Requirement:
In the listing that follows, copy out each line that includes the word "splitting".
[[ Data shown open ]]
{"formula": "CNTiW", "sg": "R3m, rhombohedral", "xc": "r2SCAN+rVV10", "density of states within about 0.2 eV of the Fermi level [states/eV per atom]": 0.319, "mean Fermi velocity [10⁵ m/s]": 6.531}
{"formula": "Ba2SnZrO6", "sg": "P4/mmm", "xc": "PBE", "elastic constant C33 [GPa]": 276.0, "elastic constant C44 [GPa]": 88.76}
{"formula": "Co7Cu", "sg": "P4/mmm, tetragonal", "xc": "PBE", "lattice constant a [Å]": 2.492, "lattice constant c [Å]": 14.19, "density [g/cm³]": 8.974, "mean distance to the nearest neighbour [Å]": 2.472, "shortest distance from Co to its first shell of neighbours [Å]": 2.457, "longest distance from Co to its first shell of neighbours [Å]": 2.567}
{"formula": "B2SbAs", "sg": "P-4m2", "xc": "r2SCAN", "calculated smallest direct gap [eV]": 1.016}
{"formula": "wurtzite ZnO", "sg": "P63mc", "case": "+3% biaxial strain in the (0001) plane, other dimensions held", "xc": "Tersoff (force field)", "remark": "without LO-TO splitting", "highest zone-center phonon [cm⁻¹]": 614, "expt.": "ZnO (P63mc): highest zone-centre phonon = 552 cm⁻¹ (the silent B1 mode, at 10 K, by inelastic neutron scattering, on a single crystal)"}
{"formula": "CuAu-ordered copper indium selenide", "case": "at 2 GPa", "xc": "PBE", "volume [Å³ per atom]": 24.6, "expt.": "CuInSe2 (I-42d) at ambient pressure: volume = 24.26 Å³/atom (diffraction)"}
{"formula": "Ca2SnO4", "sg": "Pbam", "case": "-0.5% uniaxial strain along [001]", "xc": "PBE", "lowest optical phonon at the zone centre (negative if imaginary) [cm⁻¹]": 100.3}
{"formula": "AgC2Co6Ti", "sg": "P4/mmm, tetragonal", "case": "constrained to the MgTiCo6C2 lattice", "xc": "PBEsol", "magnetic moment [μB per atom]": 0.14}
{"formula": "Ta3Se4", "sg": "C2/m", "case": "on the lattice of Ta3Te4", "xc": "PBE", "density of states within about 0.2 eV of the Fermi level [states/eV per atom]": 0.475}
{"formula": "NbS4Ti", "sg": "P-6m2, hexagonal", "xc": "PBE+D3(BJ)", "volume [Å³ per atom]": 18.5}
{"formula": "gallium(III) antimonide (GaSb)", "case": "nanosheet", "xc": "PET-MAD-S 1.6 (machine-learned potential)", "remark": "without LO-TO splitting", "highest zone-center phonon [cm⁻¹]": 196}
{"formula": "cubic Laves phase Cr2Hf", "xc": "PBE", "lowest optical phonon at the zone centre (negative if imaginary) [cm⁻¹]": 159.8}
{"formula": "AgB", "sg": "P63/mmc, hexagonal", "xc": "PET-OMAD-S (machine-learned potential)", "formation energy [eV per atom]": 0.41}
{"formula": "BaSnN3", "sg": "Pm-3m", "xc": "PET-MAD-S 1.6 (machine-learned potential)", "volume [Å³ per atom]": 15.2}
{"formula": "Eu5Ga3Pt2", "sg": "Cmcm, orthorhombic", "xc": "PBE+U", "volume [Å³ per atom]": 28.5}
{"formula": "Ag2CoCu", "sg": "Pmm2, orthorhombic", "case": "-3% biaxial strain parallel to (001)", "xc": "PBEsol", "volume [Å³ per atom]": 13.7}
{"formula": "FeZnC2O6", "sg": "P-1", "xc": "PBE+U", "largest spin moment on one atom [μB]": 3.770}
{"formula": "GePd6Si2", "sg": "P-6, hexagonal", "case": "+2% uniaxial deformation along [0001], cell otherwise fixed", "xc": "PBE", "energy relative to the unstrained cell [meV/atom]": 3.096, "uniaxial stress, positive in tension [GPa]": 3.358}
{"formula": "phenacite-type trigermanium tetranitride", "case": "+1.2% biaxial strain parallel to (0001)", "xc": "PBEsol", "calculated smallest direct gap [eV]": 1.713}
{"formula": "trigonal elemental selenium", "sg": "P3221, trigonal", "xc": "r2SCAN", "remark": "doubtful: it relaxed to a cell whose proportions differ from the given one's by over 8%", "shear modulus (Hill average) [GPa]": 7.76, "Young's modulus (Hill average) [GPa]": 19.72, "elastic constant C11 [GPa]": 13.57, "elastic constant C12 [GPa]": 5.44, "elastic constant C13 [GPa]": 13.98, "expt.": "shear modulus = 9 GPa, Young's modulus = 23.4 GPa (hexagonal, isotropic average from single-crystal elastic constants, ultrasonics), C11 = 18.7 GPa (hexagonal, single crystal, 300 K), C12 = 6.6 GPa (single crystal), C13 = 25.2 GPa (trigonal, single crystal, 298 K)"}
{"formula": "LiNaS2", "sg": "P3m1, trigonal", "case": "-0.75% biaxial strain parallel to (0001)", "xc": "PBEsol", "calculated smallest direct gap [eV]": 1.061}
{"formula": "Bi2CaMg2", "sg": "P-3m1, trigonal", "case": "+3% uniaxial deformation along [0001], cell otherwise fixed", "xc": "r2SCAN", "electron effective mass [electron masses]": 0.07}
{"formula": "GaAl7P8", "sg": "Pm", "case": "+1% uniaxial strain along [010]", "xc": "optB88-vdW", "remark": "doubtful", "electron effective mass [electron masses]": 0.32}
{"formula": "K2S3", "sg": "Cmc21", "case": "-3% biaxial strain in the (001) plane", "xc": "r2SCAN+D3(BJ)-ATM", "energy relative to the unstrained cell [meV/atom]": 6.656, "mean in-plane stress, positive in tension [GPa]": -1.303}
{"formula": "4H-metallic silver", "xc": "PBEsol", "density [g/cm³]": 10.75, "mean distance to the nearest neighbour [Å]": 2.865, "lattice constant a [Å]": 2.868, "lattice constant c [Å]": 9.354, "shortest distance from Ag to another atom [Å]": 2.865, "expt.": "a = 2.886, c = 10 Å (diffraction); Ag (Fm-3m): density = 10.5 g/cm³ (pure)"}
{"formula": "gallium monosulfide (GaS)", "case": "nanosheet", "xc": "r2SCAN+D4", "ionization energy [eV]": 6.43}
{"formula": "Hf2SSe3", "sg": "P-3m1, trigonal", "case": "P-3m1 ordered phase, 12% dissimilar pairs", "xc": "PBE+D3(BJ)", "energy relative to the P-3m1 order with 25% unlike pairs [meV/atom]": -0.295}
{"formula": "Al2BaO6Pb", "sg": "R32, rhombohedral", "xc": "PBE", "remark": "doubtful", "mean distance from the Pb site to its 3 nearest neighbours [Å]": 2.233}
{"formula": "YBiIn2O6", "sg": "P-3m1", "case": "+1.5% biaxial strain in the (0001) plane", "xc": "SevenNet-l3i5 (machine-learned potential)", "volume [Å³ per atom]": 15.3}
{"formula": "zinc-blende GeSi", "sg": "F-43m, cubic", "case": "+2.4% biaxial strain parallel to (110)", "xc": "Tersoff (force field)", "remark": "without LO-TO splitting", "highest zone-center phonon [cm⁻¹]": 437, "expt.": "Si0.5Ge0.5 (diamond-type random alloy, Fd-3m): highest zone-centre phonon = 490 cm⁻¹ (film, 300 K, Raman scattering)"}
{"formula": "LuNaO6Ti2", "sg": "Amm2, orthorhombic", "xc": "PBEsol", "remark": "doubtful: it includes the strain energy of another functional's geometry", "formation energy [eV per atom]": -3.02}
{"formula": "Al3As2P", "sg": "P3m1, trigonal", "xc": "PBE+D3(BJ)", "transverse speed of sound in a polycrystal [km/s]": 3.643, "elastic Debye temperature [K]": 430.6}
[[ Data shown closed ]]
Answer section:
{"formula": "wurtzite ZnO", "sg": "P63mc", "case": "+3% biaxial strain in the (0001) plane, other dimensions held", "xc": "Tersoff (force field)", "remark": "without LO-TO splitting", "highest zone-center phonon [cm⁻¹]": 614, "expt.": "ZnO (P63mc): highest zone-centre phonon = 552 cm⁻¹ (the silent B1 mode, at 10 K, by inelastic neutron scattering, on a single crystal)"}
{"formula": "gallium(III) antimonide (GaSb)", "case": "nanosheet", "xc": "PET-MAD-S 1.6 (machine-learned potential)", "remark": "without LO-TO splitting", "highest zone-center phonon [cm⁻¹]": 196}
{"formula": "zinc-blende GeSi", "sg": "F-43m, cubic", "case": "+2.4% biaxial strain parallel to (110)", "xc": "Tersoff (force field)", "remark": "without LO-TO splitting", "highest zone-center phonon [cm⁻¹]": 437, "expt.": "Si0.5Ge0.5 (diamond-type random alloy, Fd-3m): highest zone-centre phonon = 490 cm⁻¹ (film, 300 K, Raman scattering)"}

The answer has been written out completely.